The current bill introducing electronic work diaries does not properly consider issues with how small breaches of the work and rest rules would be treated. Chris Melham, Australian Trucking Association CEO has stated the time tolerances used in planned EWD should be reviewed after two years.
This review is one of the recommendations in the ATA’s submission to the Queensland Infrastructure, Planning and Natural Resources Committee enquiry into the Heavy Vehicle National Law Amendment Bill 2015, the bill which will enable EWDs under the regulations.
“At present, the Heavy Vehicle National Law requires drivers of fatigue-regulated heavy vehicles to fill out written work diaries to record their work and rest hours,” said Melham. “The time periods in these written work diaries are required to be rounded to the nearest 15 minutes, and are hand-written by the driver.
“The electronic diaries that would be approved under this bill would replace the need for written work diaries, potentially offering a considerable reduction in the red tape burden faced by operators and drivers. These systems would automatically round to the nearest one minute interval, with a maximum work time tolerance of eight minutes in a 24 hour period. There would be no tolerance for errors in rest times.
“The ATA believes these differences in the legislated work and rest limit tolerances would create a two-tiered regulatory system, with EWD users facing a significantly tighter regulatory regime than those using written work diaries.

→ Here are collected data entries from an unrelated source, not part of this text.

Values estimated by a neural network for possibly hypothetical materials (not simulated directly):

crystal; symmetry; theory; remark; result
FrCrCo3F12; C2/m; ML-r2SCAN+U and HSE06; -; low-frequency dielectric constant 7.2
Al₂O(SeO₄)₂; #12; ML-r2SCAN+U and HSE06; -; low-frequency dielectric constant 6.7
SrCl₄ (001); #2; ML-r2SCAN+D4; -; valence band maximum below the vacuum level 7.65 eV
6H SiC(0001)A with a Fm3̄m CeO₂(111) overlayer, fit 2; -; ML-r2SCAN+rVV10 with HSE06 band edges; -; ΔE_v (CeO₂ relative to SiC) -1.38 eV
Si₀.₃₇₅Ge₀.₆₂₅/Si₀.₉₆₈₇₅Sn₀.₀₃₁₂₅ interface grown on GaAs₀.₆₂₅Sb₀.₃₇₅(110); -; ML-HSE06 with spin–orbit coupling; this method failed a lab check; ΔE_c (Si₀.₉₆₈₇₅Sn₀.₀₃₁₂₅ relative to Si₀.₃₇₅Ge₀.₆₂₅) -0.15 eV
Ag₂GeS₂ (111̄); #7; ML-r2SCAN+rVV10; -; surface energy 0.47 J/m2
amorphous SnO₂–GeO₂–WO₃–In₂O₃ (41.9 mol% SnO₂, 29 mol% GeO₂, 21.5 mol% WO₃, 7.5 mol% In₂O₃); -; ML-r2SCAN+rVV10; a learned potential made the glass; Young's modulus of elasticity 80 GPa
Cs3CdCl5; I4/mcm; ML-r2SCAN+rVV10; -; m_e* 0.56 m_0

As a result, we expect that many operators and drivers would decide to continue using the written diaries, despite potential red tape savings.
“Ideally, the bill and the Heavy Vehicle (Fatigue Management) National Regulation should be amended immediately to address the industry’s concerns. Alternatively, the NTC’s recommended two-year review of the tolerances should be locked in to the NTC work program and NHVR corporate plans now.”
The submission by the ATA uses a real-world work example to demonstrate the differences in the diary systems. In this example, a driver takes an early rest break to have a nap, but rests for 29 minutes, rather than thirty minutes. This minor error would disappear in a written work diary, as the driver would inevitably round the break up to half an hour. However, an EWD would record every minute of discrepancy. The driver would be exposed to a maximum penalty of $4,100 unless an extra 15 minute work break was taken. The submission also reiterates the ATA’s call for electronic work diary use to be on a voluntary basis only.
“Although EWDs could offer great advantages for some businesses, installing them would be an unnecessary cost for small operators or those who don’t currently fall under work diary requirements,” said Melham. “In the ATA’s view, the only situation where EWDs should be mandatory is where a court orders an operator to install them after convicting the operator of an offence.”